What is Energy Audit?
Energy audit is a regular review of the usage of energy in a building to increase effectiveness of energy. The auditors examines the energy account of energy consuming equipment, checks the way energy is used in its various components and identifies savings opportunities. An energy audit process typically includes:
- Analysis and assessment of your system/equipment’s energy performance
- Identification of “Energy Management Opportunities (EMOs)”

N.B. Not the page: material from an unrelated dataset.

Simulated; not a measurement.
{"formula": "Pt2NiIn", "space_group": "P4/mmm", "property": "magnetocrystalline anisotropy and orbital moments", "method": {"name": "r²SCAN with spin–orbit coupling, by second variation with a local stand-in for r²SCAN's exchange–correlation kernel in the spins' response", "program": "dft", "known_error": "On 20 ferromagnetic metals in our tests, given their measured structures and orders, it had the measured easy direction for 15 and the anisotropy constant within a factor of two for 10, but another order can reverse its sign."}, "notes": ["Orbital moments are means over a site's atoms, within atomic spheres, in second variation, and positive where parallel to the atom's spin.", "With so heavy an element, second variation can be a third off a self-consistent result.", "The finest k-mesh has 18,522 points, with 46 empty bands and a smearing of 0.1 eV.", "The anisotropy is for 0 K, and includes the dipolar energy. We haven't tested the orbital moments against measurements.", "The remaining notes are on the crystal's structure and ground state.", "r²SCAN can give a metal moments that are too large, or that the real one lacks, and can choose the wrong order."], "structure": {"cell": {"a": 3.974, "c": 3.842}, "sites": [["Pt", "2e", 0, 0.5, 0.5], ["Ni", "1a", 0, 0, 0], ["In", "1c", 0.5, 0.5, 0]], "relaxed_in": "r²SCAN", "starting_structure": "a calculated one from the Open Quantum Materials Database"}, "values": {"anisotropy_constant_MJ_per_m3": -5.06, "anisotropy_energy_meV_per_magnetic_atom": -1.9, "easy_plane_at_right_angles_to": "c", "direction_is_clear_of_the_k_point_error": true, "spin_magnetisation_T": 0.15, "orbital_moments_μB": {"spins along c": {"Pt": 0.026, "Ni": 0.017}, "spins along a": {"Pt": 0.031, "Ni": -0.001}}}, "ground_state": {"method": "r²SCAN", "program": "dft", "energy_above_hull_meV_per_atom": 40, "magnetic_order": "ferromagnetic"}, "notes_on_the_results": {"notes": ["Spin–orbit coupling is added to the collinear state by second variation. In r²SCAN the spin moments within atomic spheres are Pt 0.11, Ni 0.70 μB.", "The spins lie in the plane at right angles to c. Along c they cost 1.91 meV per magnetic atom more, so K = −5.06 MJ/m³, to within about 0.17 from the k-points and their smearing.", "In meV per magnetic atom, the energy along a less that along c is made of −1.92 from spin–orbit coupling in second variation and +0.00 from the dipolar fields of every atom's moment (without a sample's shape). Half the change in each element's spin–orbit energy is Pt −2.55, Ni +0.49, In +0.07. That splits what two elements cause together equally between them, and would add up to the first part if second order were exact.", "The anisotropy field 2|K|/M would be 82.8 T, but no field, magnetic hardness or energy product is given as a value where μ₀M is under 0.2 T."]}, "run_times": {"this_property": ["r²SCAN single point with force-theorem magnetic anisotropy (4 atoms, 686 k-points, spin-polarised): 42 s on 4 vCPUs (Intel Xeon).", "r²SCAN single point with force-theorem magnetic anisotropy, 2 runs (4 atoms, 686 k-points, spin-polarised): 23 s (5,488-point k-mesh for the non-self-consistent bands) and 1.7 min (18,522-point k-mesh for the non-self-consistent bands) on 16 vCPUs (Intel Xeon).", "pymatgen, Ewald sums of magnetic dipoles: 1 s on 4 vCPUs (Intel Xeon).", "Together these used 36 vCPU-minutes."]}}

- Potential saving estimates
- Recommendations for energy savings solutions
Benefits from Energy Audit:
Energy Audit is an effective energy management tool. By identifying and implementing the means to achieve energy efficiency and conservation, not only can energy savings be achieved, but also equipment/system services life can be extended. All these mean savings in money. Based on the principle of “The less energy is consumed, the less fossil fuels will be burnt”, the power supply companies will generate relatively less pollutants and by-products. Therefore, all parties concerned contribute to conserve the environment and to enhance sustainable development
ENERGY AUDIT=SAVINGS IN MONEY+ENVIRONMENTAL PROTECTION+SUSTAINABLE DEVELOPMENT
Typical Procedure to Conduct Energy Audit
- Defining scope of energy audit (Walk through audit is suitable for organization with limited resource and detailed audit is suitable for organization with more resources)

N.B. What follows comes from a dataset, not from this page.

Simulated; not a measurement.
{"formula": "Cs2KSb2Cl9", "space_group": "P-3m1", "property": "Bader charges", "method": {"name": "r²SCAN+rVV10, with Bader's analysis of the density", "program": "our DFT code", "known_error": "In our tests on over 100 crystals, our DFT code's and VASP's mean charges of an element differed by 0.01 e in the median, and by about 0.3 e at most, in perchlorates, where our DFT code's match a calculation with all the electrons."}, "notes": ["Sites are numbered by element in the order of the structure's list, and are given only where an element's atoms differ by 0.05 e or more.", "A Bader charge is not an oxidation state: in a salt it's usually smaller, and in an alloy it also counts how the atoms share the space.", "Our own script averages the atoms' charges, and gives any maximum of the density on a bond between two like atoms of a non-metal or metalloid to those atoms.", "The values leave out spin–orbit coupling.", "The remaining notes are on the crystal's structure and ground state.", "The gap of a halide in r²SCAN+rVV10 is typically 25 to 35% too narrow, by our tests.", "With spin–orbit coupling a gap in r²SCAN+rVV10 is usually too narrow, so it needn't be nearer the real one than the gap without."], "structure": {"cell": {"a": 7.417, "c": 9.251}, "sites": [["Cs", "2d", "1/3", "2/3", 0.3332], ["K", "1a", 0, 0, 0], ["Sb", "2d", "1/3", "2/3", 0.8097], ["Cl", "3e", 0.5, 0, 0], ["Cl", "6i", 0.1685, 0.8315, 0.6637]], "relaxed_in": "r²SCAN+rVV10", "starting_structure": "a calculated one, made by putting other elements into a structure from the Materials Project or the Crystallography Open Database and relaxing it with the learned potential PET-OMat"}, "values": {"mean_charges_e": {"Cs": 0.88, "K": 0.92, "Sb": 1.67, "Cl": -0.67}, "charges_of_unlike_sites_e": {"Cl1": -0.71, "Cl2": -0.65}, "mean_basin_volumes_Å3": {"Cs": 37.6, "K": 26.3, "Sb": 18.0, "Cl": 33.6}}, "ground_state": {"method": "r²SCAN+rVV10", "program": "our DFT code", "energy_above_hull_meV_per_atom": 22, "magnetic_order": "none"}, "run_times": {"this_property": ["Our DFT code, r²SCAN+rVV10 single point with Bader charges (14 atoms, 100 k-points): 34 s on 4 vCPUs (Intel Xeon)."]}}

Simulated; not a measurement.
{"formula": "TiNbMn2", "space_group": "Fm-3m", "property": "orbital make-up of the electronic states", "method": {"name": "r²SCAN, with Löwdin's projections of the states", "program": "our DFT code", "known_error": "In our tests on 61 crystals, our DFT code and VASP agreed within 0.05 eV on a centre and 1 point on a share nine times in ten, but another choice of orbitals often changes a share by 10 to 60% of itself, and typically moves a centre by 0.1 eV, or by 0.3 for an early metal's d and 0.7 for a metal's p."}, "notes": ["Our DFT code projects the states on free atoms' orbitals, made orthogonal by Löwdin's method, and our own script averages over energy, so counts and shares are approximate.", "A shell's centre is the mean energy of the middle 80% of its filled states, over all its element's atoms, and its marks are the means around their 10% and 90% points. Its count includes its share of the bonds, so a formally empty shell has one too.", "Energies are from the Fermi level, and states are counted down to −12 eV, or −17 for Ti 3d and Nb 4d. A shell may have gaps between its marks, so its centre is a mean and needn't be a level. Weight in a distant band can pull a mark far out, and the centre too.", "Densities of states are of both spins, and are converged to about 5%, except beside narrow peaks and in dips. Those at the Fermi level are averaged over about 0.1 eV, so beside a steep edge they take in its tail.", "The rest of the states lies in shells that aren't named, such as most elements' outer s, or in no orbital, as between the atoms. Most metals' empty p shells aren't projected on, so their neighbours' counts and shares take in part of that weight.", "The remaining notes are on the crystal's structure and ground state.", "r²SCAN can give a metal moments that are too large, or that the real one lacks, and can choose the wrong order."], "structure": {"cell": {"a": 6.028}, "sites": [["Ti", "4a", 0, 0, 0], ["Nb", "4b", 0.5, 0.5, 0.5], ["Mn", "8c", 0.25, 0.25, 0.25]], "relaxed_in": "r²SCAN", "starting_structure": "a calculated one from the Open Quantum Materials Database"}, "values": {"filled_shells": {"Ti 3d": {"electrons_per_atom": 2.9, "centre_eV": -1.8, "lower_mark_eV": -3.5, "upper_mark_eV": -0.5}, "Nb 4d": {"electrons_per_atom": 4.4, "centre_eV": -2.44, "lower_mark_eV": -3.9, "upper_mark_eV": -0.9}, "Mn 3d": {"electrons_per_atom": 6.0, "centre_eV": -1.59, "lower_mark_eV": -3.1, "upper_mark_eV": -0.5}}, "states_at_the_fermi_level_per_eV_per_atom": 0.48, "mean_states_per_eV_per_atom_in_ranges_from_the_fermi_level": {"−1.5 to 0 eV": 1.52, "−0.3 to 0 eV": 0.78, "0 to 0.3 eV": 0.44, "0 to 1.5 eV": 0.66}, "shares_at_the_fermi_level_percent": {"Mn 3d": 55, "Ti 3d": 13, "Nb 4d": 12, "the rest": 20}, "states_at_the_fermi_level_per_eV_per_atom_of_its_element": {"Ti 3d": 0.25, "Nb 4d": 0.23, "Mn 3d": 0.53}}, "ground_state": {"method": "r²SCAN", "program": "our DFT code", "energy_above_hull_meV_per_atom": 16, "magnetic_order": "ferrimagnetic"}, "notes_on_the_results": {"notes": ["Within 1.5 eV of the Fermi level the density of states, per eV and atom and averaged over about 0.1 eV, is highest (2.19) at −1.15 eV. It stays above half of that from −2.33 to −0.38 eV, which reaches beyond those 1.5 eV. Within 1.5 eV of the Fermi level it is lowest (0.28) at +0.65 eV."]}, "run_times": {"this_property": ["Our DFT code, r²SCAN single point with density of states (4 atoms, 10×10×10 k-mesh, 19×19×19 k-mesh for the density of states, spin-polarised): 30 s on 4 vCPUs (AMD EPYC)."]}}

- Forming an energy audit team. (The team shall include management representatives, maintenance professionals & staff representatives etc)
- Estimate time frame & budget (auditor-hours, whether any disruption to the occupants, and the cost of measuring instruments etc)
- Collecting building information (Floor area, building orientation, equipment design condition, energy bills and system schematic diagrams etc)
- Conducting site inspection & measurement to identify means for improvement
- Analysing data collected
- Recommending the improvement actions and measures
Flow Chart on Conducting Energy Audit:
Framing the energy audit report:
The report should outline the objectives and scope of audit, description of characteristics and operational conditions of equipment/systems audited, findings in the audit, EMOs identified, corresponding savings and implementing costs, recommendations on EMO implementation and programme and any other follow-up actions.
Upon completion of all EMOs identified in an energy audit, a minimum energy saving of 5%-10% could be achieved for a typical commercial building.